Aren't coaches supposed to have discipline and restore order? Shouldn't Harbaugh have exhibited more control? Instead, he looked like younger brother Jim after his run-in with former Detroit Lions head coach Jim Schwartz a couple of years ago.
John Harbaugh knows better, but he has been off kilter recently. We saw the first signs about two weeks ago with his comments about supporting Republican presidential candidate Donald Trump's idea to build a wall at the border of the United States and Mexico to cut down on illegal immigrants.
It was unprompted, a Harbaugh tangent. But this is a great time for Bisciotti to remind Harbaugh that sports are the great escape. It's a time to get away from reality, which can be tough and cruel. This is supposed to be about fun and games.
Instead of his insights on politics, how about information on why it is taking Breshad Perriman's sprained knee so long to heal, or why this team can't develop a legitimate No. 1 receiver?

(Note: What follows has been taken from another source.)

DFT results

With DFT-PBEsol, we obtain for bridgmanite (MgSiO3) in Pnma a density of 4.072 g/cm³, a mean distance to the nearest neighbour of 1.839 Å, a lattice constant a of 4.944 Å, a lattice constant b of 6.917 Å, a lattice constant c of 4.789 Å and a mean distance from the Si site to its 6 nearest neighbours of 1.800 Å. Measurements on MgSiO3 (Pnma) find a density of 4.11 g/cm³ (bridgmanite) and a = 4.929 Å (single crystal, single-crystal XRD, on the paper's own axes). With DFT (r2SCAN), we obtain for face-centered cubic gold a density of 18.61 g/cm³, a mean distance to the nearest neighbour of 2.918 Å, a lattice constant a of 4.127 Å and a mean distance from the Au site to its 12 nearest neighbours of 2.918 Å. In the lab, it shows a density of 19.32 g/cm³ (ccp, 293 K) and a = 4.08 Å (fcc). With DFT-PBEsol, we obtain for Ta2Ru2CN3 in C2/m a density of 12.40 g/cm³, a mean distance to the nearest neighbour of 2.060 Å, a lattice constant a of 11.43 Å, a lattice constant b of 2.989 Å, a lattice constant c of 5.131 Å and a β of the conventional cell of 109.2 °. With DFT-PBE, we obtain for Na3AsTe4 in P-421c a density of 4.355 g/cm³, a mean distance to the nearest neighbour of 2.855 Å, a lattice constant a of 7.931 Å, a lattice constant c of 7.933 Å and a mean distance from the Te site to its first shell of neighbours of 2.617 Å. Calculations on Cu3Ag2Au in Fmm2, orthorhombic with DFT-PBEsol yield a density of 10.91 g/cm³, a mean distance to the nearest neighbour of 2.466 Å, a lattice constant a of 5.169 Å, a lattice constant b of 9.930 Å, a lattice constant c of 7.159 Å and a mean distance from the Cu site to its 15 nearest neighbours of 3.031 Å. Calculations on Dy2Hf2O7 in Fd-3m (+0.5% uniaxial strain along [110]) with DFT-PBEsol yield a density of 9.348 g/cm³, a mean distance to the nearest neighbour of 2.109 Å, a shortest distance from O to its first shell of neighbours of 2.053 Å, a longest distance from O to its first shell of neighbours of 2.257 Å and a mean transverse strain of -0.128 %. With DFT-PBEsol, we obtain for ordered Zr0.25Ti0.75O2 in P1, triclinic a density of 4.941 g/cm³, a mean distance to the nearest neighbour of 1.920 Å, a lattice constant a of 4.878 Å, a lattice constant b of 4.950 Å, a lattice constant c of 5.120 Å and a mean distance from the Ti site to its 7 nearest neighbours of 2.042 Å. With DFT-PBE, we obtain for europium(II) carbonate in R3m, rhombohedral a density of 5.328 g/cm³, a mean distance to the nearest neighbour of 1.551 Å, a lattice constant a of 5.147 Å, a lattice constant c of 8.640 Å and a mean distance from the Eu site to its 9 nearest neighbours of 2.684 Å. With DFT (r2SCAN), we obtain for Hf2VC3 in C2/m a density of 10.93 g/cm³ and a mean distance to the nearest neighbour of 2.222 Å. Calculations on Al3Sb2As in P3m1 with DFT-PBE yield a density of 3.952 g/cm³, a mean distance to the nearest neighbour of 2.589 Å, a lattice constant a of 4.292 Å, a lattice constant c of 10.52 Å and a mean distance from the Sb site to its 4 nearest neighbours of 2.665 Å. Calculations on SiSeBr2 in C2/m, monoclinic with rVV10 yield a density of 4.101 g/cm³, a mean distance to the nearest neighbour of 2.377 Å, a lattice constant a of 14.89 Å, a lattice constant b of 3.350 Å, a lattice constant c of 9.645 Å and a β of the conventional cell of 116.1 °. Calculations on cadmium(II) chloride in Ibam, orthorhombic with PBE+D3(BJ) yield a density of 3.684 g/cm³, a mean distance to the nearest neighbour of 2.516 Å, a lattice constant a of 4.069 Å, a lattice constant b of 11.96 Å, a lattice constant c of 6.795 Å and a mean distance from the Cd site to its 4 nearest neighbours of 2.516 Å. In the lab, CdCl2 (R-3m) shows a density of 4.05 g/cm³ (given as relative density). With DFT-PBEsol, we obtain for SnZrBa2O6 in P4/mmm, tetragonal a density of 6.691 g/cm³, a mean distance to the nearest neighbour of 2.247 Å, a lattice constant a of 5.870 Å, a lattice constant c of 4.182 Å and a mean distance from the Ba site to its 4 nearest neighbours of 2.935 Å. With DFT (r2SCAN), we obtain for HfAl2MgO6 in P4/mmm, tetragonal a density of 6.235 g/cm³, a mean distance to the nearest neighbour of 1.944 Å, a lattice constant a of 3.589 Å, a lattice constant c of 7.294 Å and a mean distance from the Mg site to its 12 nearest neighbours of 2.649 Å. Calculations on 3C-aluminum nitride with DFT-PBE yield a density of 3.194 g/cm³, a mean distance to the nearest neighbour of 1.906 Å, a lattice constant a of 4.401 Å and a shortest distance from Al to another atom of 1.906 Å. Experimentally, it has a = 4.38 Å (zincblende, metastable polytype). Experimentally, AlN (point group 6mm, P63mc) has a density of 3.26 g/cm³. Calculations on LaAgO3 in R-3c (started as R3c) with DFT (r2SCAN) yield a density of 7.268 g/cm³, a mean distance to the nearest neighbour of 2.165 Å, a lattice constant a of 5.879 Å, a lattice constant c of 13.50 Å and a shortest distance from Ag to another atom of 2.112 Å. With DFT-PBE, we obtain for CoIrSi2 in Pmn21, orthorhombic a density of 9.708 g/cm³, a mean distance to the nearest neighbour of 2.338 Å, a lattice constant a of 3.083 Å, a lattice constant b of 5.465 Å, a lattice constant c of 6.240 Å and a mean distance from the Co site to its 10 nearest neighbours of 2.594 Å. With DFT-PBEsol, we obtain for ScGaN2 in P4/mmm a density of 5.657 g/cm³, a mean distance to the nearest neighbour of 2.182 Å, a lattice constant a of 3.086 Å, a lattice constant c of 4.399 Å and a mean distance from the Ga site to its 6 nearest neighbours of 2.188 Å. With DFT-PBEsol, we obtain for Pb2SSe in P-4m2 a density of 5.905 g/cm³, a mean distance to the nearest neighbour of 2.859 Å, a lattice constant a of 4.722 Å, a lattice constant c of 6.626 Å and a mean distance from the Pb site to its 4 nearest neighbours of 2.885 Å. Calculations on CdSnSeTe in R3m, rhombohedral with DFT-PBEsol yield a density of 6.827 g/cm³, a mean distance to the nearest neighbour of 2.927 Å, a lattice constant a of 4.250 Å, a lattice constant c of 20.41 Å and a mean distance from the Cd site to its 6 nearest neighbours of 2.934 Å. Calculations on Bi2LiAgO6 in R3, rhombohedral with DFT-PBEsol yield a density of 8.105 g/cm³, a mean distance to the nearest neighbour of 2.123 Å, a lattice constant a of 5.575 Å, a lattice constant c of 14.36 Å and a mean distance from the Ag site to its 6 nearest neighbours of 2.467 Å. With DFT-PBEsol, we obtain for HfSiZr2O8 in I-42m a density of 6.784 g/cm³, a mean distance to the nearest neighbour of 1.888 Å, a lattice constant a of 4.938 Å, a lattice constant c of 10.38 Å and a mean distance from the Si site to its 4 nearest neighbours of 1.680 Å. With DFT (r2SCAN), we obtain for TaAlSe4 in I41md, tetragonal a density of 6.230 g/cm³, a mean distance to the nearest neighbour of 2.502 Å, a lattice constant a of 8.645 Å, a lattice constant c of 7.473 Å and a mean distance from the Se site to its 3 nearest neighbours of 2.558 Å. Calculations on ordered AlP0.6As0.4 in I-4m2, tetragonal with DFT-PBE yield a density of 2.865 g/cm³, a mean distance to the nearest neighbour of 2.417 Å, a lattice constant a of 3.959 Å, a lattice constant c of 27.94 Å and a mean distance from the Al site to its 4 nearest neighbours of 2.423 Å.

Fans would like to know why the Ravens seemed to have no interest in playing Philadelphia after a few days of joint practices and how they plan to improve when they stay on the road between games on two trips to the West Coast this season.

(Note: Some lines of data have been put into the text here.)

mean ratio of phonon linewidth to phonon frequency at 300 K from the Boltzmann equation with MLIP force constants: 0.46 %

## ordered Rb0.5K0.5GaO2 (space group Pbca, orthorhombic), temperature: 300
Boltzmann equation in PET-MAD, on a structure that the potential relaxed and DFT didn't results
average κL at 300 K (MLIP, BTE): 1.15 W/(m·K)
lattice thermal conductivity along the most conductive direction at 300 K from the Boltzmann transport equation with a machine-learned potential: 1.47 W/(m·K)
LTC in the most thermally resistive direction at 300 K from the phonon Boltzmann equation with MLIP force constants: 0.88 W/(m·K)
ratio of largest to smallest principal lattice thermal conductivity at 300 K from the phonon Boltzmann equation with a machine-learnt potential: 1.67
average isotopically pure lattice thermal conductivity at 300 K (BTE, machine-learning potential): 1.15 W/(m·K)
mean ratio of phonon linewidth to phonon frequency at 300 K from the Boltzmann equation with MLIP force constants: 5.90 %

## Ba1 Mg1 Ni1 O6 Pt1 (space group P-31m, trigonal), temperature: 300
Boltzmann equation in PET-MAD, on a structure that the potential relaxed and DFT didn't results
average κL at 300 K (MLIP, BTE): 10.53 W/(m·K)
lattice thermal conductivity along the most conductive direction at 300 K from the Boltzmann transport equation with a machine-learned potential: 14.13 W/(m·K)
LTC in the most thermally resistive direction at 300 K from the phonon Boltzmann equation with MLIP force constants: 3.34 W/(m·K)
ratio of largest to smallest principal lattice thermal conductivity at 300 K from the phonon Boltzmann equation with a machine-learnt potential: 4.23
average isotopically pure lattice thermal conductivity at 300 K (BTE, machine-learning potential): 11.20 W/(m·K)
mean ratio of phonon linewidth to phonon frequency at 300 K from the Boltzmann equation with MLIP force constants: 0.85 %

## Mg1 P2 (space group I4122, tetragonal), temperature: 300
Boltzmann equation in PET-MAD, on a structure that the potential relaxed and DFT didn't results
average κL at 300 K (MLIP, BTE): 10.73 W/(m·K)
lattice thermal conductivity along the most conductive direction at 300 K from the Boltzmann transport equation with a machine-learned potential: 15.04 W/(m·K)
LTC in the most thermally resistive direction at 300 K from the phonon Boltzmann equation with MLIP force constants: 8.58 W/(m·K)
ratio of largest to smallest principal lattice thermal conductivity at 300 K from the phonon Boltzmann equation with a machine-learnt potential: 1.75
average isotopically pure lattice thermal conductivity at 300 K (BTE, machine-learning potential): 10.90 W/(m·K)
mean ratio of phonon linewidth to phonon frequency at 300 K from the Boltzmann equation with MLIP force constants: 0.99 %

## Cu3 S4 V1 (space group P-43m, cubic), temperature: 300, grain: 50
Boltzmann equation in PET-MAD, on a structure that the potential relaxed and DFT didn't results
average κL at 300 K (MLIP, BTE): 8.15 W/(m·K)
lattice thermal conductivity along the most conductive direction at 300 K from the Boltzmann transport equation with a machine-learned potential: 8.15 W/(m·K)
LTC in the most thermally resistive direction at 300 K from the phonon Boltzmann equation with MLIP force constants: 8.15 W/(m·K)
ratio of largest to smallest principal lattice thermal conductivity at 300 K from the phonon Boltzmann equation with a machine-learnt potential: 1.00
average isotopically pure lattice thermal conductivity at 300 K (BTE, machine-learning potential): 8.23 W/(m·K)
mean ratio of phonon linewidth to phonon frequency at 300 K from the Boltzmann equation with MLIP force constants: 1.78 %

## B2 Ge2 Mg1 O12 Zr2 (space group R-3, rhombohedral), temperature: 300
Boltzmann equation in PET-MAD, on a structure that the potential relaxed and DFT didn't results
average κL at 300 K (MLIP, BTE): 7.45 W/(m·K)
lattice thermal conductivity along the most conductive direction at 300 K from the Boltzmann transport equation with a machine-learned potential: 9.30 W/(m·K)
LTC in the most thermally resistive direction at 300 K from the phonon Boltzmann equation with MLIP force constants: 3.75 W/(m·K)
ratio of largest to smallest principal lattice thermal conductivity at 300 K from the phonon Boltzmann equation with a machine-learnt potential: 2.48
average isotopically pure lattice thermal conductivity at 300 K (BTE, machine-learning potential): 7.61 W/(m·K)
mean ratio of phonon linewidth to phonon frequency at 300 K from the Boltzmann equation with MLIP force constants: 1.27 %

## ordered K0.75Li0.25Si (space group Pnma, orthorhombic), temperature: 300
Boltzmann equation in PET-MAD, on a structure that the potential relaxed and DFT didn't results
average κL at 300 K (MLIP, BTE): 0.60 W/(m·K)
lattice thermal conductivity along the most conductive direction at 300 K from the Boltzmann transport equation with a machine-learned potential: 0.69 W/(m·K)
LTC in the most thermally resistive direction at 300 K from the phonon Boltzmann equation with MLIP force constants: 0.48 W/(m·K)
ratio of largest to smallest principal lattice thermal conductivity at 300 K from the phonon Boltzmann equation with a machine-learnt potential: 1.44
average isotopically pure lattice thermal conductivity at 300 K (BTE, machine-learning potential): 0.61 W/(m·K)
mean ratio of phonon linewidth to phonon frequency at 300 K from the Boltzmann equation with MLIP force constants: 4.30 %

## Ba7 Mn6 O20 Pb1 (space group Cm, monoclinic), temperature: 300
Boltzmann equation in PET-OMat, on a structure that the potential relaxed and DFT didn't results
average κL at 300 K (MLIP, BTE): 1.16 W/(m·K)
lattice thermal conductivity along the most conductive direction at 300 K from the Boltzmann transport equation with a machine-learned potential: 1.47 W/(m·K)
LTC in the most thermally resistive direction at 300 K from the phonon Boltzmann equation with MLIP force constants: 0.76 W/(m·K)
ratio of largest to smallest principal lattice thermal conductivity at 300 K from the phonon Boltzmann equation with a machine-learnt potential: 1.93
average isotopically pure lattice thermal conductivity at 300 K (BTE, machine-learning potential): 1.16 W/(m·K)
mean ratio of phonon linewidth to phonon frequency at 300 K from the Boltzmann equation with MLIP force constants: 3.71 %

## barium nickelate (space group P63/mmc, hexagonal), temperature: 300, grain: 50
Boltzmann equation in PET-MAD, on a structure that the potential relaxed and DFT didn't results
average κL at 300 K (MLIP, BTE): 16.72 W/(m·K)
lattice thermal conductivity along the most conductive direction at 300 K from the Boltzmann transport equation with a machine-learned potential: 43.89 W/(m·K)
LTC in the most thermally resistive direction at 300 K from the phonon Boltzmann equation with MLIP force constants: 3.13 W/(m·K)
ratio of largest to smallest principal lattice thermal conductivity at 300 K from the phonon Boltzmann equation with a machine-learnt potential: 14.00
average isotopically pure lattice thermal conductivity at 300 K (BTE, machine-learning potential): 17.79 W/(m·K)
mean ratio of phonon linewidth to phonon frequency at 300 K from the Boltzmann equation with MLIP force constants: 1.41 %

## αII-vanadyl phosphate, temperature: 300
Boltzmann equation in PET-MAD, on a structure that the potential relaxed and DFT didn't results
average κL at 300 K (MLIP, BTE): 8.04 W/(m·K)
lattice thermal conductivity along the most conductive direction at 300 K from the Boltzmann transport equation with a machine-learned potential: 10.80 W/(m·K)
LTC in the most thermally resistive direction at 300 K from the phonon Boltzmann equation with MLIP force constants: 2.52 W/(m·K)
ratio of largest to smallest principal lattice thermal conductivity at 300 K from the phonon Boltzmann equation with a machine-learnt potential: 4.28
average isotopically pure lattice thermal conductivity at 300 K (BTE, machine-learning potential): 8.05 W/(m·K)
mean ratio of phonon linewidth to phonon frequency at 300 K from the Boltzmann equation with MLIP force constants: 1.74 %

## ordered Na1.5Li1.5AlH6 (space group Ia-3d, cubic), temperature: 300
Boltzmann equation in PET-MAD, on a structure that the potential relaxed and DFT didn't results
average κL at 300 K (MLIP, BTE): 3.17 W/(m·K)
lattice thermal conductivity along the most conductive direction at 300 K from the Boltzmann transport equation with a machine-learned potential: 3.17 W/(m·K)
LTC in the most thermally resistive direction at 300 K from the phonon Boltzmann equation with MLIP force constants: 3.17 W/(m·K)
ratio of largest to smallest principal lattice thermal conductivity at 300 K from the phonon Boltzmann equation with a machine-learnt potential: 1.00
average isotopically pure lattice thermal conductivity at 300 K (BTE, machine-learning potential): 3.17 W/(m·K)
mean ratio of phonon linewidth to phonon frequency at 300 K from the Boltzmann equation with MLIP force constants: 4.34 %

## manganese aluminate (space group Fd-3m, cubic), temperature: 300
Boltzmann equation in PET-OMat, on a structure that the potential relaxed and DFT didn't results
average κL at 300 K (MLIP, BTE): 13.06 W/(m·K)
lattice thermal conductivity along the most conductive direction at 300 K from the Boltzmann transport equation with a machine-learned potential: 13.06 W/(m·K)
LTC in the most thermally resistive direction at 300 K from the phonon Boltzmann equation with MLIP force constants: 13.06 W/(m·K)
ratio of largest to smallest principal lattice thermal conductivity at 300 K from the phonon Boltzmann equation with a machine-learnt potential: 1.00
average isotopically pure lattice thermal conductivity at 300 K (BTE, machine-learning potential): 13.06 W/(m·K)
mean ratio of phonon linewidth to phonon frequency at 300 K from the Boltzmann equation with MLIP force constants: 1.60 %

## Mg4 O5 V1 (space group R-3m, rhombohedral), temperature: 300
Boltzmann equation in PET-OMat, on a structure that the potential relaxed and DFT didn't results
remark: without scattering by spins
average κL at 300 K (MLIP, BTE): 20.33 W/(m·K)
lattice thermal conductivity along the most conductive direction at 300 K from the Boltzmann transport equation with a machine-learned potential: 22.77 W/(m·K)
LTC in the most thermally resistive direction at 300 K from the phonon Boltzmann equation with MLIP force constants: 15.47 W/(m·K)
ratio of largest to smallest principal lattice thermal conductivity at 300 K from the phonon Boltzmann equation with a machine-learnt potential: 1.47
average isotopically pure lattice thermal conductivity at 300 K (BTE, machine-learning potential): 21.68 W/(m·K)
a-axis lattice thermal conductivity at 300 K (BTE, machine-learned potential): 22.77 W/(m·K)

They'd like to know if it was a bad precedent to have your star receiver in a luxury suite with his family after being ejected from a game.
It doesn't make sense when Harbaugh challenges the character of the Eagles for criticizing Suggs after he hit quarterback Sam Bradford near his surgically repaired knees, yet nine Ravens were arrested in a recent 13-month period. Or maybe we should just mention this name: Ray Rice.

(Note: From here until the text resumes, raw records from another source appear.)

Simulation summary

We ran r2SCAN+rVV10 with HSE06 band edges on Ta on Mo's site in Cu2MoSe4 (P-42m) and found that its number of unpaired electrons (q = 0) is 1 and its number of unpaired electrons (q = -1) is 0.00.
When Sr vacancy in Sr4SbAsO (I4mm) (site 4b at 0 0.5 0.16) is calculated with r2SCAN+rVV10 with HSE06 band edges (remark: further charges may be stable), the number of unpaired electrons (q = -1) is 1 and the number of unpaired electrons (q = -2) is 0.00.
When a Sb-on-S antisite defect (SbS) in CoSbS<sub>3</sub> (Pnma, orthorhombic) (on the 4c site with fractional coordinates (0.5, 0.25, 0.6)) is calculated with r2SCAN with HSE06 band edges (remark: further charges may be stable), the number of unpaired electrons (q = 0) is 1 and the number of unpaired electrons (q = -1) is 0.00.
When interstitial N (N<sub>i</sub>) in B1 AlN is calculated with r2SCAN with HSE06 band edges, the number of unpaired electrons (q = +2) is 1, the number of unpaired electrons (q = +1) is 0.00, the number of unpaired electrons (q = 0) is 1 and the number of unpaired electrons (q = -1) is 0.00.
We ran r2SCAN with HSE06 band edges on a Pd vacancy (VPd) in PdB<sub>2</sub>O<sub>4</sub> (I-42d, tetragonal) (site at 0 0 0, multiplicity 4, Wyckoff letter a) (remark: further charges may be stable) and found that its number of unpaired electrons (q = -1) is 1 and its number of unpaired electrons (q = -2) is 0.00.
When interstitial Ta (Ta<sub>i</sub>) in M'-YTaO<sub>4</sub> is calculated with r2SCAN with HSE06 band edges, the number of unpaired electrons (q = +5) is 0.00, the number of unpaired electrons (q = +4) is 1, the number of unpaired electrons (q = +3) is 0.00, the number of unpaired electrons (q = +2) is 1, the number of unpaired electrons (q = +1) is 0.00 and the number of unpaired electrons (q = 0) is 1.
We ran r2SCAN with HSE06 band edges on As on Si's site in MnAlSi (I4mm) (remark: further charges may be stable) and found that its number of unpaired electrons (q = +1) is 0.00 and its number of unpaired electrons (q = 0) is 1.
We ran r2SCAN with HSE06 band edges on H at an interstitial site (H<sub>i</sub>) in Li<sub>2</sub>O<sub>2</sub> (lithium oxide) (P-62m, hexagonal) (remark: further charges may be stable) and found that its number of unpaired electrons (q = 0) is 1 and its number of unpaired electrons (q = -1) is 0.00.
When F on Te's site in 3R-MoTe2 (R3m) (site 3a at 0 0 0.25) is calculated with r2SCAN+rVV10 with HSE06 band edges, the number of unpaired electrons (q = +1) is 0.00, the number of unpaired electrons (q = 0) is 1 and the number of unpaired electrons (q = -1) is 0.00.
When N on O's site in NaTa3O8 (Ibam) (site 16k at 0.19 0.36 0.3) is calculated with r2SCAN with HSE06 band edges (remark: further charges may be stable), the number of unpaired electrons (q = +3) is 0.00, the number of unpaired electrons (q = +2) is 1 and the number of unpaired electrons (q = -1) is 0.00.
When a F-for-O substitution (F<sub>O</sub>) in V<sub>2</sub>O<sub>3</sub>(SeO<sub>3</sub>)<sub>2</sub> (P2<sub>1</sub>/c, monoclinic) (on the 4e position, fractional coordinates 0.06, 0.54, 0.84) is calculated with r2SCAN+rVV10 with HSE06 band edges (remark: further charges may be stable), the number of unpaired electrons (q = +1) is 0.00 and the number of unpaired electrons (q = 0) is 1.
When an O vacancy (VO) in kotoite-type Mg<sub>3</sub>(BO<sub>3</sub>)<sub>2</sub> (Wyckoff position 8h (0.2, 0.7, 0.36)) is calculated with r2SCAN with HSE06 band edges, the number of unpaired electrons (q = +2) is 0.00, the number of unpaired electrons (q = 0) is 0.00, the number of unpaired electrons (q = -1) is 1 and the number of unpaired electrons (q = -2) is 0.00.
When a H vacancy (VH) in C<sub>20</sub>H<sub>10</sub>BF<sub>2</sub>N<sub>3</sub>S<sub>4</sub> (P-1, triclinic) (2i site at (0.34, 0.01, 0.49)) is calculated with r2SCAN+rVV10 with HSE06 band edges, the number of unpaired electrons (q = 0) is 1 and the number of unpaired electrons (q = -1) is 0.00.
We ran r2SCAN with HSE06 band edges on a Zn vacancy (VZn) in lithium niobate-type ZnGeO<sub>3</sub> and found that its number of unpaired electrons (q = +2) is 0.00, its number of unpaired electrons (q = +1) is 1, its number of unpaired electrons (q = 0) is 0.00, its number of unpaired electrons (q = -1) is 1 and its number of unpaired electrons (q = -2) is 0.00.
When O on Sb's site in YNiSb (F-43m) is calculated with r2SCAN with HSE06 band edges, the number of unpaired electrons (q = +1) is 0.00 and the number of unpaired electrons (q = 0) is 1.
When interstitial Fe in zinc-blende CdS (F-43m) is calculated with r2SCAN with HSE06 band edges (remark: further charges may be stable), the number of unpaired electrons (q = +3) is 5, the number of unpaired electrons (q = +2) is 4 and the number of unpaired electrons (q = +1) is 3.
When a S-on-Ge antisite defect (SGe) in GeSeS (P2<sub>1</sub>/c, monoclinic) is calculated with r2SCAN+rVV10 with HSE06 band edges (remark: further charges may be stable), the number of unpaired electrons (q = +2) is 0.00, the number of unpaired electrons (q = +1) is 1 and the number of unpaired electrons (q = 0) is 0.00.
We ran r2SCAN+rVV10 with HSE06 band edges on an As-for-S substitution (AsS) in MgPSeS<sub>2</sub> (C2/m, monoclinic) (remark: further charges may be stable) and found that its number of unpaired electrons (q = +3) is 0.00, its number of unpaired electrons (q = +1) is 0.00, its number of unpaired electrons (q = 0) is 1 and its number of unpaired electrons (q = -1) is 0.00.
We ran r2SCAN with HSE06 band edges on a Sc-for-Mg substitution (ScMg) in T2-MgAl<sub>2</sub>C<sub>2</sub> (P-3m1, trigonal) (remark: further charges may be stable) and found that its number of unpaired electrons (q = +1) is 0.00 and its number of unpaired electrons (q = 0) is 1.
We ran r2SCAN with HSE06 band edges on a Cl-for-O substitution (ClO) in ZrTiO<sub>4</sub> (zirconium titanium oxide) (P2/c, monoclinic) (4g site at (0.24, 0.08, 0.59)) (remark: further charges may be stable) and found that its number of unpaired electrons (q = +1) is 0.00 and its number of unpaired electrons (q = 0) is 1.
We ran r2SCAN with HSE06 band edges on C on P's site in Mg2SnSiP4 (I-4) and found that its number of unpaired electrons (q = 0) is 1 and its number of unpaired electrons (q = -1) is 0.00.
We ran r2SCAN+rVV10 with HSE06 band edges on a Te-on-Ga antisite defect (TeGa) in defect chalcopyrite ZnGa<sub>2</sub>Te<sub>4</sub> (I-4, tetragonal) (on the 2c site with fractional coordinates (0, 0.5, 0.25)) and found that its number of unpaired electrons (q = +1) is 0.00, its number of unpaired electrons (q = 0) is 1, its number of unpaired electrons (q = -1) is 0.00, its number of unpaired electrons (q = -2) is 1 and its number of unpaired electrons (q = -3) is 0.00.
When a vanadium-for-Zn substitution in Ba<sub>3</sub>SrZn<sub>2</sub>W<sub>2</sub>O<sub>12</sub> (R3m, rhombohedral) (site at 0 0 0.12, multiplicity 3, Wyckoff letter a) is calculated with r2SCAN with HSE06 band edges (remark: further charges may be stable), the number of unpaired electrons (q = +3) is 0.00, the number of unpaired electrons (q = +2) is 1, the number of unpaired electrons (q = +1) is 2 and the number of unpaired electrons (q = 0) is 3.
We ran r2SCAN with HSE06 band edges on Ta on Ge's site in zinc-blende GeSi (F-43m) and found that its number of unpaired electrons (q = +1) is 0.00, its number of unpaired electrons (q = 0) is 1 and its number of unpaired electrons (q = -1) is 2.
We ran r2SCAN+rVV10 with HSE06 band edges on an In vacancy (VIn) in CdInSbTe (R3m, rhombohedral) and found that its number of unpaired electrons (q = +1) is 0.00, its number of unpaired electrons (q = -1) is 0.00, its number of unpaired electrons (q = -2) is 1 and its number of unpaired electrons (q = -3) is 0.00.
When a Ca-on-Sb antisite defect (CaSb) in PbSb2O6-type CaSb<sub>2</sub>O<sub>6</sub> is calculated with r2SCAN with HSE06 band edges, the number of unpaired electrons (q = -2) is 1 and the number of unpaired electrons (q = -3) is 0.00.
When a Hg-on-Na antisite defect (HgNa) in Na<sub>4</sub>HgP<sub>2</sub> (sodium mercury phosphide) (R-3m, rhombohedral) (on the 6c site with fractional coordinates (0, 0, 0.4)) is calculated with r2SCAN+rVV10 with HSE06 band edges, the number of unpaired electrons (q = +1) is 0.00, the number of unpaired electrons (q = 0) is 1 and the number of unpaired electrons (q = -1) is 0.00.
When a La-for-Ca substitution (LaCa) in Ca<sub>5</sub>MgTe<sub>6</sub> (calcium magnesium telluride) (C2/m, monoclinic) (site at 0 0 0, multiplicity 2, Wyckoff letter a) is calculated with r2SCAN+rVV10 with HSE06 band edges, the number of unpaired electrons (q = +1) is 0.00 and the number of unpaired electrons (q = 0) is 1.
We ran r2SCAN+rVV10 with HSE06 band edges on Cr on W's site in 2H-WSe2 (P63/mmc) and found that its number of unpaired electrons (q = 0) is 0.00 and its number of unpaired electrons (q = -1) is 1.
We ran r2SCAN with HSE06 band edges on a Ba vacancy (VBa) in BaZn<sub>2</sub>Si<sub>2</sub>O<sub>7</sub> (Cmcm, orthorhombic) (remark: further charges may be stable) and found that its number of unpaired electrons (q = -1) is 1 and its number of unpaired electrons (q = -2) is 0.00.
We ran r2SCAN with HSE06 band edges on Zn at an interstitial site (Zn<sub>i</sub>) in rutile (TiO<sub>2</sub>) (remark: further charges may be stable) and found that its number of unpaired electrons (q = +2) is 0.00 and its number of unpaired electrons (q = +1) is 1.
We ran r2SCAN with HSE06 band edges on a N-for-O substitution (NO) in γ-Ca<sub>2</sub>SiO<sub>4</sub> (Pnma, orthorhombic) (on the 4c site with fractional coordinates (0.41, 0.25, 0.25)) and found that its number of unpaired electrons (q = +1) is 2, its number of unpaired electrons (q = 0) is 1 and its number of unpaired electrons (q = -1) is 0.00.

If he continues, Harbaugh could become the new version of Sam Wyche, the fiery former Cincinnati Bengals coach who began a political career after leaving the NFL.
For now, instead of acting like Jim, he should just be John.
John was just as combative and feisty as Jim with a sideline reporter Saturday night when the reporter simply asked him about a skirmish on the field and the Ravens giving up another touchdown in the final two minutes of the first half.
They were valid questions, but Harbaugh didn't think so, saying "give me a good question and I'll answer it." On Monday, he acknowledged his behavior, telling reporters "hopefully, I can improve at that."
Defenders of Harbaugh will say that football is an emotional game, and the reporter caught Harbaugh at the wrong time. That excuse is old and lame. We all face emotional issues every day. That doesn't give us the right to treat others poorly and act like a fool.
What is missing here is what happened the week before during another halftime interview. Right before he was supposed to go on the air Harbaugh sprinted toward the reporter like he was a bull charging a matador. It was just so strange, so bizarre. He ended the interview by apparently pushing down the camera.
The Ravens apparently have agreed to halftime interviews, and until the format changes, Harbaugh should act professionally.
The Ravens might need to calm Harbaugh down. It's just not one incident, but a collection of several in recent weeks. It's not unusual for coaches to have this problem. Some want to be general managers, too, but can't handle both jobs. Some can do radio and TV shows, but others can't. A good boss knows his coach's limitations. Harbaugh seems to know his.
"Those halftime interviews are tough, and I don't think I'm very good at it," Harbaugh said Monday. "I haven't been very good at it. I haven't been very good with the national group, haven't been very good with the local group — I think that's pretty well documented."
The Ravens need to recognize those shortcomings now, and act. They need John, not Jim.